The Los Angeles-inspired dystopian metropolis of Dark Meat City is the main setting, though this is less a sci-fi LA in the style of Blade Runner and more like a Grand Theft Auto game with added anthropomorphised animals and objects, and, eventually, aliens – GTA even gets an explicit shout out in one of many meta moments.

The film focuses on 22-year-old Angelino, a young man with a pitch black body, who was orphaned as a toddler. He lives with skull-and-flame-headed Vinz, who looks and dresses like Ghost Rider on laundry day. They spend their days struggling to pay rent and trying to avoid skirmishes with local gangs.
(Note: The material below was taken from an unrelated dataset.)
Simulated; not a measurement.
{"material": "amorphous SiO₂/largely crystalline HfO₂ with an oxide layer of 50% Ga and 50% Sc, at 3.6×10¹⁴ cations/cm²", "family": "thinner and thicker dipole layers between amorphous silica and largely crystalline hafnia", "design": {"dopant": "Sc", "codopant": "Ga", "share": 50, "cations": 4}, "added_cations_1e14_per_cm2": {"Ga": 1.81, "Sc": 1.81}, "method": "Learned potentials made this structure. NEP89 quenched the two films, and PET-MAD relaxed them, and then, with every mass set to 25 u, melted the middle of the stack at 5000 K, held it at 3200 K for 4.5 ps, cooled it to 1400 K in 9 ps and then to 100 K, and relaxed it. r²SCAN at 500 eV (PAW, Γ point, dipole correction) then relaxed it for up to 12 steps, towards 0.12 eV/Å. Atoms tagged 0 stayed where the potentials put them, and those tagged 2 moved as one body. The undoped stacks' and crystalline oxides' values were calculated beforehand in the DFT code, with the same PAW files. A threshold shift is the vacuum step of a blank, which is the same stack with a layer of HfO₂, less this stack's. The blank's layer has as many cations as this one. What HSE06 adds to the blank is taken from a blank with eight. No cell was tested for whether bonds still join the silica to the hafnia.", "check_against_measurements": "At this dose the method failed its check. With La, Al and Y, mean shifts from the blank were 0.165 V off, where predicting no shift gives 0.166, though the three came out in the measured order. From the stack with no layer, which wasn't the check's zero, they were 0.05 V off. The measured values were interpolated or scaled from other doses, and the other elements and quantities are unchecked at this one. No measured shift was compared for Ga. Measured with Sc alone, in other stacks: −0.05 V for a whole film of its oxide, with fixed charge taken out (Adachi et al., ECS Transactions 11(4), 157, 2007).", "limits": "There is no silicon channel, gate metal or fixed charge, and the layer was put at the interface by hand. The potentials have no explicit long-range electrostatics. PET-MAD's energies favour large dipoles more than r²SCAN's do, so it probably exaggerates differences between layers. The slab's free faces can set its gap. The melt's height is fixed by an assumed volume for each oxide, which the added thickness mostly repeats.", "note": "This is one small glass. Its step scatters from glass to glass by 0.6 to 1.2 V, depending on the layer, so only the mean of many is a prediction. A state's shares are as the DFT code divides it among the atoms, and another division would give other shares.", "zero_of_the_shifts": "The blank only adds HfO₂ to HfO₂, which should shift nothing, yet its vacuum step lies 0.21 ± 0.05 V from that of the stack with no layer, for an unknown cause. So the zero of these shifts is unsure by about that much, and those from the blank were mostly more negative than the measured ones. This layer's mean shift is negative from the blank and positive from the stack with no layer, so the calculation doesn't show which way it moves a threshold.", "threshold_shift_of_all_cells_V": {"mean": -0.055, "standard_error": 0.077, "cells": 127, "mean_from_the_stack_with_no_layer": 0.153}, "r2SCAN": {"vacuum_step_hafnia_less_silica_eV": -1.255, "slab_gap_eV": 4.093, "highest_filled_state_shares": {"O": 0.95, "Si": 0.02, "Hf": 0.0, "Sc": 0.01, "Ga": 0.01}, "lowest_empty_state_shares": {"O": 0.41, "Si": 0.0, "Hf": 0.59, "Sc": 0.0, "Ga": 0.0}, "threshold_shift_V": 0.563, "largest_force_left_eV_per_angstrom": 0.359, "dopants": {"Ga": {"effective_coordination_number": 4.17, "oxygen_bond_angstrom": 1.869, "share_of_its_oxygens_on_Si": 0.22, "share_of_its_oxygens_on_Hf": 0.89}, "Sc": {"effective_coordination_number": 4.03, "oxygen_bond_angstrom": 2.039, "share_of_its_oxygens_on_Si": 0.6, "share_of_its_oxygens_on_Hf": 0.6}}, "Si_O_Si_bridges": 42, "oxygens_on_one_Si": 12, "O_O_bonds": 0}, "structure_from_the_learned_potentials": {"cell_angstrom": [10.5, 10.5, 28.0], "elements": "O Si O O Si O O O O O O O Si Si O O Si Si O O Si O O O O O O Si Si O Si Si O Si Si Si O Si O O O Si Si O O O O O Si Si O O Si Si O O O O O O Si O O O O Si O O O O Si O O O O Hf O O Hf O O O O O O O Hf O O O O O O Hf O O O O Hf O O O Hf Hf O O Hf Hf O O O O O O O O Hf O Hf O Hf Hf O Hf O Hf O Hf O Hf Hf O Hf O O Hf O Hf Hf O O Hf O Hf O Sc Ga Ga O O O O Sc O", "tags": "1110101000100111000001001001111110110001010111110001001000010100101100101222221122111122212121221122121111222111111212221222212121112121222112111111111111", "positions_angstrom": [[0.776, 6.158, 11.754], [3.823, 2.208, 13.516], [2.116, 4.418, 10.311], [10.174, 3.996, 5.432], [6.28, 5.44, 14.513], [6.128, 1.006, 5.909], [5.725, 5.607, 12.964], [4.032, 7.667, 8.533], [0.287, 7.834, 7.747], [8.171, 8.088, 8.097], [3.846, 1.362, 12.169], [9.475, 1.37, 5.823], [5.433, 10.312, 6.804], [3.412, 3.735, 9.678], [7.339, 1.646, 12.631], [1.022, 4.141, 15.272], [9.619, 8.668, 8.497], [2.504, 10.096, 7.065], [2.319, 4.42, 5.81], [2.261, 8.677, 6.263], [0.765, 8.012, 6.203], [7.183, 7.211, 10.219], [1.303, 0.606, 6.692], [10.314, 9.224, 5.592], [7.391, 9.645, 11.367], [5.412, 8.695, 6.486], [7.575, 3.194, 5.733], [2.066, 7.193, 11.901], [4.136, 1.018, 10.644], [4.588, 4.321, 10.717], [8.183, 8.281, 10.998], [8.029, 0.69, 11.518], [10.116, 4.272, 10.104], [4.936, 7.294, 7.229], [4.424, 5.018, 12.186], [0.787, 4.614, 11.166], [6.409, 2.52, 8.036], [6.594, 1.3, 9.097], [6.242, 6.45, 7.676], [3.269, 2.099, 9.733], [8.523, 5.543, 8.655], [0.165, 3.608, 13.927], [10.264, 0.127, 6.476], [7.998, 1.21, 9.927], [9.557, 8.553, 10.113], [5.0, 1.817, 14.536], [8.692, 7.576, 12.357], [5.616, 1.517, 10.339], [9.132, 2.937, 6.14], [0.816, 5.0, 6.064], [6.099, 10.469, 8.287], [2.367, 7.875, 10.472], [6.217, 2.586, 6.411], [9.75, 4.507, 8.529], [9.5, 4.708, 13.724], [9.269, 3.171, 7.744], [0.504, 5.069, 7.662], [4.152, 6.164, 6.352], [0.719, 6.55, 5.499], [4.102, 9.888, 10.478], [3.755, 4.588, 6.583], [3.342, 6.211, 12.206], [2.544, 9.824, 8.657], [3.454, 4.271, 8.146], [2.352, 2.002, 14.083], [7.463, 6.754, 8.669], [5.139, 5.505, 15.674], [10.195, 2.14, 14.438], [3.888, 0.28, 6.663], [4.923, 3.544, 6.084], [3.332, 8.763, 9.559], [9.679, 10.195, 7.939], [6.648, 4.349, 18.18], [2.687, 2.336, 20.548], [10.461, 2.327, 20.743], [4.091, 7.577, 21.038], [2.719, 0.578, 22.499], [7.971, 0.579, 22.5], [10.397, 3.832, 17.177], [7.065, 4.074, 14.636], [10.455, 5.824, 20.748], [7.965, 4.078, 22.514], [6.309, 1.785, 16.833], [8.484, 0.564, 18.76], [3.966, 0.908, 18.651], [1.78, 8.336, 12.991], [9.338, 4.074, 21.039], [2.715, 4.076, 22.509], [0.28, 0.572, 22.558], [2.752, 6.849, 14.897], [2.678, 5.821, 20.551], [3.966, 7.086, 18.826], [7.928, 5.822, 20.553], [6.925, 9.042, 15.461], [7.938, 2.338, 20.553], [10.461, 9.322, 20.74], [9.443, 5.738, 16.927], [6.227, 9.68, 17.337], [1.428, 2.326, 22.131], [7.968, 7.575, 22.504], [1.318, 4.391, 18.514], [5.526, 7.582, 22.568], [1.763, 8.514, 14.984], [7.634, 2.413, 18.198], [3.331, 2.23, 16.523], [4.083, 4.075, 18.938], [4.091, 4.078, 21.038], [6.68, 2.33, 22.136], [5.207, 9.326, 20.747], [10.405, 7.535, 15.037], [6.599, 6.988, 17.98], [5.198, 9.721, 15.107], [9.124, 7.582, 18.92], [3.11, 5.415, 17.054], [9.546, 0.409, 12.061], [0.276, 7.575, 22.563], [2.144, 6.278, 18.519], [5.531, 0.578, 22.561], [9.343, 7.573, 21.036], [5.524, 4.078, 22.567], [7.758, 9.234, 18.477], [4.097, 0.58, 21.035], [2.716, 7.575, 22.506], [6.675, 5.827, 22.139], [5.212, 2.331, 20.746], [5.047, 5.619, 17.812], [5.204, 5.83, 20.752], [9.119, 6.579, 13.924], [2.685, 9.325, 20.55], [8.086, 5.767, 18.478], [1.541, 1.233, 15.67], [8.808, 2.736, 16.696], [1.427, 9.322, 22.131], [1.24, 7.684, 17.4], [7.937, 9.325, 20.551], [2.79, 2.578, 18.417], [0.273, 4.074, 22.565], [9.348, 0.574, 21.033], [6.678, 9.327, 22.133], [2.721, 10.132, 15.982], [0.943, 2.046, 17.454], [1.424, 5.822, 22.135], [8.624, 8.758, 16.724], [4.671, 0.602, 16.596], [3.867, 3.884, 13.284], [3.047, 5.045, 15.148], [9.596, 0.426, 13.856], [9.992, 7.551, 16.956], [0.436, 10.19, 14.864], [7.958, 0.059, 14.711], [0.864, 3.629, 12.456], [7.246, 6.844, 14.748], [7.002, 2.09, 14.578], [9.142, 3.976, 18.912]]}, "structure_after_r2SCAN": {"cell_angstrom": [10.5, 10.5, 28.0], "elements": "O Si O O Si O O O O O O O Si Si O O Si Si O O Si O O O O O O Si Si O Si Si O Si Si Si O Si O O O Si Si O O O O O Si Si O O Si Si O O O O O O Si O O O O Si O O O O Si O O O O Hf O O Hf O O O O O O O Hf O O O O O O Hf O O O O Hf O O O Hf Hf O O Hf Hf O O O O O O O O Hf O Hf O Hf Hf O Hf O Hf O Hf O Hf Hf O Hf O O Hf O Hf Hf O O Hf O Hf O Sc Ga Ga O O O O Sc O", "tags": "1110101000100111000001001001111110110001010111110001001000010100101100101222221122111122212121221122121111222111111212221222212121112121222112111111111111", "positions_angstrom": [[0.884, 5.868, 11.682], [3.696, 2.17, 13.292], [2.122, 4.047, 10.286], [10.174, 3.996, 5.432], [6.042, 5.104, 14.488], [6.128, 1.006, 5.909], [5.648, 5.188, 12.896], [4.032, 7.667, 8.533], [0.287, 7.834, 7.747], [8.171, 8.088, 8.097], [3.583, 1.263, 11.987], [9.475, 1.37, 5.823], [5.433, 10.312, 6.804], [3.456, 3.555, 9.578], [7.486, 1.498, 12.652], [0.637, 3.844, 15.122], [9.619, 8.668, 8.497], [2.504, 10.096, 7.065], [2.319, 4.42, 5.81], [2.261, 8.677, 6.263], [0.765, 8.012, 6.203], [7.154, 7.158, 10.214], [1.303, 0.606, 6.692], [10.314, 9.224, 5.592], [7.388, 9.561, 11.331], [5.412, 8.695, 6.486], [7.575, 3.194, 5.733], [2.061, 7.012, 11.735], [4.145, 0.88, 10.543], [4.626, 4.161, 10.579], [8.18, 8.183, 11.007], [8.071, 0.59, 11.439], [10.096, 4.164, 10.07], [4.936, 7.294, 7.229], [4.338, 4.879, 12.01], [0.803, 4.334, 11.116], [6.409, 2.52, 8.036], [6.594, 1.3, 9.097], [6.242, 6.45, 7.676], [3.425, 1.923, 9.478], [8.523, 5.543, 8.655], [-0.048, 3.258, 13.718], [10.264, 0.127, 6.476], [8.015, 1.186, 9.888], [9.549, 8.462, 10.116], [5.03, 2.066, 14.131], [8.587, 7.394, 12.376], [5.657, 1.395, 10.407], [9.132, 2.937, 6.14], [0.816, 5.0, 6.064], [6.099, 10.469, 8.287], [2.219, 7.818, 10.346], [6.217, 2.586, 6.411], [9.75, 4.507, 8.529], [9.316, 4.322, 13.296], [9.269, 3.171, 7.744], [0.504, 5.069, 7.662], [4.152, 6.164, 6.352], [0.719, 6.55, 5.499], [4.131, 9.749, 10.454], [3.755, 4.588, 6.583], [3.484, 6.23, 11.907], [2.544, 9.824, 8.657], [3.454, 4.271, 8.146], [2.342, 1.939, 14.112], [7.463, 6.754, 8.669], [4.823, 4.976, 15.538], [10.072, 1.786, 14.325], [3.888, 0.28, 6.663], [4.923, 3.544, 6.084], [3.276, 8.704, 9.537], [9.679, 10.195, 7.939], [6.215, 3.589, 18.044], [2.213, 1.544, 20.378], [9.987, 1.536, 20.572], [3.617, 6.785, 20.868], [2.245, -0.213, 22.328], [7.497, -0.212, 22.329], [9.969, 3.128, 16.856], [7.15, 3.979, 14.694], [9.981, 5.032, 20.577], [7.491, 3.286, 22.343], [5.886, 1.048, 16.784], [8.042, -0.215, 18.605], [3.48, 0.085, 18.62], [1.708, 8.087, 12.87], [8.864, 3.283, 20.868], [2.241, 3.284, 22.338], [-0.194, -0.219, 22.387], [2.446, 6.341, 14.698], [2.204, 5.03, 20.38], [3.539, 6.318, 18.687], [7.454, 5.03, 20.382], [6.668, 8.703, 15.23], [7.464, 1.546, 20.382], [9.988, 8.53, 20.569], [9.031, 5.044, 16.741], [5.807, 8.865, 17.16], [0.955, 1.535, 21.96], [7.494, 6.783, 22.333], [0.864, 3.597, 18.268], [5.052, 6.79, 22.398], [1.42, 7.978, 14.799], [7.248, 1.649, 18.062], [3.115, 1.454, 16.477], [3.595, 3.318, 18.775], [3.617, 3.287, 20.867], [6.206, 1.538, 21.965], [4.734, 8.535, 20.576], [10.068, 6.945, 14.898], [6.204, 6.254, 17.895], [5.001, 9.534, 14.885], [8.695, 6.805, 18.752], [2.756, 4.677, 16.863], [9.58, 0.227, 11.93], [-0.198, 6.784, 22.392], [1.736, 5.459, 18.345], [5.057, -0.213, 22.39], [8.869, 6.781, 20.865], [5.05, 3.286, 22.396], [7.329, 8.41, 18.312], [3.623, -0.212, 20.864], [2.242, 6.783, 22.335], [6.201, 5.036, 21.968], [4.738, 1.539, 20.575], [4.654, 4.898, 17.674], [4.73, 5.038, 20.581], [8.711, 6.085, 13.796], [2.211, 8.534, 20.379], [7.682, 4.985, 18.304], [1.434, 0.705, 15.371], [8.315, 2.054, 16.442], [0.954, 8.531, 21.96], [0.809, 6.906, 17.377], [7.463, 8.534, 20.38], [2.329, 1.831, 18.27], [-0.2, 3.282, 22.394], [8.874, -0.217, 20.862], [6.204, 8.535, 21.962], [2.454, 9.479, 15.809], [0.6, 1.376, 17.067], [0.95, 5.03, 21.964], [8.291, 8.142, 16.578], [4.304, -0.219, 16.678], [3.499, 3.819, 12.963], [2.686, 4.518, 14.932], [9.373, 0.095, 13.718], [9.606, 6.855, 16.814], [0.223, 9.741, 14.615], [7.785, -0.3, 14.606], [0.801, 3.265, 12.34], [6.858, 6.603, 14.644], [6.925, 1.872, 14.557], [8.736, 3.189, 18.692]]}, "run_times": ["melt and quench of 2 cells with the learned potential PET-MAD, 64 runs (154 atoms): 1,962 to 5,348 s each on 4 vCPUs (AMD EPYC, Intel Xeon).", "r²SCAN relaxation, 128 runs (154 atoms): 89 to 797 s each on 16 vCPUs (AMD EPYC, Intel Xeon).", "HSE06 single point, 4 runs (154 atoms): 390 to 873 s each on 16 vCPUs (AMD EPYC, Intel Xeon)."]}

But after a scooter accident, Angelino experiences strange hallucinations, starting to see select humans as tentacled creatures, and begins demonstrating rage-provoked superpowers. As a mysterious armed force pursues him, he discovers his origins: he is half human and half Macho, a pitch black alien race that wants to take over Earth. Also, there’s a group of luchadores who help save the world – naturally.

If all this sounds delirious, it absolutely is, but that’s part of the film’s charm, at least for most of its running time. The frenzied animation style picks up slack when the last act gets more dour than fun, though that some character designs flirt dangerously close with light sexism and racial caricature is a bugbear.